The implications are especially exciting for certain industries, like the recording industry, an example many speakers cited when describing how intellectual property, like songwriting credits, can be coded into blockchain-enabled smart contracts. Speakers and panelists urged attendees to educate themselves on the technology and assess how it can apply to their clients and industry verticals.
“Every company innovation in this space is putting forth solutions,” said Massey. “In L.A., in entertainment, in media, [you can] lock down intangibles like the rights of a song or movie. What if you lock that down in a blockchain solution, before you had to pay for it? It’s a significant evolution in song and movie rights. It’s hitting every industry. It’s relevant to every single one of them. Think about your clients, and what’s relevant to them.”
Many people are familiar with blockchain as the technology behind cryptocurrencies like bitcoin and ethereum, and Deloitte's Massey dedicated a portion of his session to addressing those virtual currencies, as did other panelists at the conference.
All panelists stressed the status of cryptocurrency as property, based on guidance issued by the Internal Revenue Service in 2014.
Stephen Turanchik, an attorney in the tax practice at law firm Paul Hastings, spoke about the perplexing nature of cryptocurrency taxation during another conference session. He explained that virtual-currency exchanges are not required to report to the IRS, so “a lack of detection, and the ability to hide it, still exists.” But, he continued, “if you think that gives you the license to commit tax fraud, think again.”
On July 2 of this year, the IRS announced its virtual currency compliance campaign, and it will be conducting more audits on virtual currencies, Turanchik warned the audience.
The IRS is also stepping up outreach and education efforts, and soliciting taxpayer and practitioner feedback for these campaigns.

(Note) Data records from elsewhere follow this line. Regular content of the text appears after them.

{"compound": "Pt3Se2Te4(010)", "space_group": "Cm", "system": "d_slab = 6.0 Å", "method": "GGA-PBE", "mean distance to the nearest neighbour [Å]": 2.564, "distance between the film's outermost nuclei [Å]": 3.919, "shortest distance between two atoms [Å]": 2.448}
{"compound": "TaN", "system": "(10-10) slab, roughly 8 Å in thickness, outermost Ta sites occupied by Nb", "method": "GGA-PBE", "mean distance to the nearest neighbour [Å]": 2.094, "height between the outermost atoms [Å]": 5.645, "distance from a replaced site to the nearest atom of the rest of the film [Å]": 2.077}
{"compound": "Co2Cu(11-20)", "space_group": "P-3m1", "system": "d_slab = 3.7 Å", "method": "GGA-PBEsol", "mean distance to the nearest neighbour [Å]": 2.321, "distance between the film's outermost nuclei [Å]": 2.439, "shortest distance between two atoms [Å]": 2.217}
{"compound": "SrCd2P2", "space_group": "P-3m1", "system": "(0001) surface, 7.3 Å film", "method": "GGA-PBE", "mean distance to the nearest neighbour [Å]": 2.711, "distance between the film's outermost nuclei [Å]": 4.992, "shortest distance between two atoms [Å]": 2.590}
{"compound": "3R-NbS2", "system": "two-dimensional (2D) nanosheet, layer count 3", "method": "PBE+D3(BJ)", "mean distance to the nearest neighbour [Å]": 2.466, "height between the outermost atoms [Å]": 14.99, "mean spacing of the layers [Å]": 5.926}
{"compound": "MnP-type ZrTe", "space_group": "Pnma", "system": "(100) surface, 14.8 Å film", "method": "GGA-PBE", "mean distance to the nearest neighbour [Å]": 2.915, "distance between the film's outermost nuclei [Å]": 14.31, "shortest distance between two atoms [Å]": 2.867}
{"compound": "ordered PtGe0.5Si0.5(110)", "space_group": "Pmc21", "system": "d_slab = 9.3 Å", "method": "DFT-LDA", "mean distance to the nearest neighbour [Å]": 2.422, "distance between the film's outermost nuclei [Å]": 8.573, "shortest distance between two atoms [Å]": 2.385}
{"compound": "FeCoB2(010)", "space_group": "Pmc21", "system": "d_slab = 7.8 Å", "method": "GGA-PBEsol", "mean distance to the nearest neighbour [Å]": 1.911, "distance between the film's outermost nuclei [Å]": 6.728, "shortest distance between two atoms [Å]": 1.709}
{"compound": "chalcopyrite MgSiAs2(110)", "space_group": "I-42d", "system": "d_slab = 10.5 Å", "method": "GGA-PBEsol", "mean distance to the nearest neighbour [Å]": 2.392, "distance between the film's outermost nuclei [Å]": 9.348, "shortest distance between two atoms [Å]": 2.241}
{"compound": "rock-salt ZrC(001)", "space_group": "Fm-3m", "system": "d_slab = 7.0 Å", "method": "r²SCAN", "mean distance to the nearest neighbour [Å]": 2.290, "distance between the film's outermost nuclei [Å]": 4.629, "shortest distance between two atoms [Å]": 2.266}
{"compound": "θ-Al2O3(001)", "space_group": "C2/m", "system": "d_slab = 11.0 Å", "method": "GGA-PBE", "mean distance to the nearest neighbour [Å]": 1.778, "distance between the film's outermost nuclei [Å]": 9.934, "shortest distance between two atoms [Å]": 1.716}
{"compound": "ZrTiN2", "space_group": "P4/mmm", "system": "(110) surface, 6.7 Å film", "method": "GGA-PBE", "mean distance to the nearest neighbour [Å]": 2.152, "distance between the film's outermost nuclei [Å]": 4.638, "shortest distance between two atoms [Å]": 2.010}
{"compound": "AuAg2(10-11)", "space_group": "P-3m1", "system": "d_slab = 12.0 Å", "method": "GGA-PBE", "mean distance to the nearest neighbour [Å]": 2.897, "distance between the film's outermost nuclei [Å]": 9.628, "shortest distance between two atoms [Å]": 2.873}
{"compound": "ordered Li2Si0.5Ge0.5O3(010)", "space_group": "Cm", "system": "d_slab = 9.5 Å", "method": "GGA-PBEsol", "mean distance to the nearest neighbour [Å]": 1.745, "distance between the film's outermost nuclei [Å]": 7.847, "shortest distance between two atoms [Å]": 1.601}
{"compound": "ordered Ba0.5Sr0.5F2(100)", "space_group": "Pmn21", "system": "d_slab = 6.0 Å", "method": "GGA-PBE", "mean distance to the nearest neighbour [Å]": 2.437, "distance between the film's outermost nuclei [Å]": 5.871, "shortest distance between two atoms [Å]": 2.344}
{"compound": "Pb3C2Ge(11-20)", "space_group": "P3m1", "system": "d_slab = 8.0 Å", "method": "GGA-PBE", "mean distance to the nearest neighbour [Å]": 2.324, "distance between the film's outermost nuclei [Å]": 6.673, "shortest distance between two atoms [Å]": 2.229}
{"compound": "vacancy-ordered double perovskite Rb2TeCl6(111)", "space_group": "Fm-3m", "system": "d_slab = 12.2 Å", "method": "GGA-PBE", "mean distance to the nearest neighbour [Å]": 2.787, "distance between the film's outermost nuclei [Å]": 9.065, "shortest distance between two atoms [Å]": 2.546}
{"compound": "NbW3C4", "space_group": "Imm2", "system": "(100) surface, 5.9 Å film", "method": "GGA-PBE", "mean distance to the nearest neighbour [Å]": 2.093, "distance between the film's outermost nuclei [Å]": 4.476, "shortest distance between two atoms [Å]": 2.015}
{"compound": "Pt5PdSi3(100)", "space_group": "C2", "system": "d_slab = 6.1 Å", "method": "GGA-PBE", "mean distance to the nearest neighbour [Å]": 2.440, "distance between the film's outermost nuclei [Å]": 4.078, "shortest distance between two atoms [Å]": 2.418}
{"compound": "Al2GaP2As(010)", "space_group": "Imm2", "system": "d_slab = 17.6 Å", "method": "GGA-PBEsol", "mean distance to the nearest neighbour [Å]": 2.368, "distance between the film's outermost nuclei [Å]": 16.07, "shortest distance between two atoms [Å]": 2.330}
{"compound": "α-cristobalite SiO2(001)", "space_group": "P41212", "system": "d_slab = 7.1 Å", "method": "GGA-PBE", "mean distance to the nearest neighbour [Å]": 1.589, "distance between the film's outermost nuclei [Å]": 6.307, "shortest distance between two atoms [Å]": 1.527}
{"compound": "ordered W0.5Mo0.5SSe", "space_group": "Cm", "system": "two-dimensional (2D) nanosheet, layer count 2", "method": "PBE+D3(BJ)", "mean distance to the nearest neighbour [Å]": 2.446, "height between the outermost atoms [Å]": 9.652, "mean spacing of the layers [Å]": 6.258}
{"compound": "hafnon (HfSiO4)", "system": "(110)-oriented surface, d_slab = 4.7 Å", "method": "GGA-PBEsol", "mean distance to the nearest neighbour [Å]": 1.728, "distance between the film's outermost nuclei [Å]": 4.223, "shortest distance between two atoms [Å]": 1.644}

The service is urging taxpayers with unreported virtual currency transactions to “correct their returns as soon as practical,” Turanchik reported, though the IRS is not contemplating voluntary disclosure programs.
“The IRS simply doesn’t have the technical expertise to give guidance in this area,” Turanchik said. He cited a “John Doe” summons the IRS served to virtual-currency exchange Coinbase in November 2016, seeking customer data. Before the petition was granted, the IRS had to narrow the scope of the summons, to Coinbase users with accounts of at least $20,000 in any one transaction type, in any single year between 2013-15.
Overall, Turanchik explained, there is a “significant lack of transparency” in the cryptocurrency space, which he said keeps him busy, and provides big opportunities for tax preparers.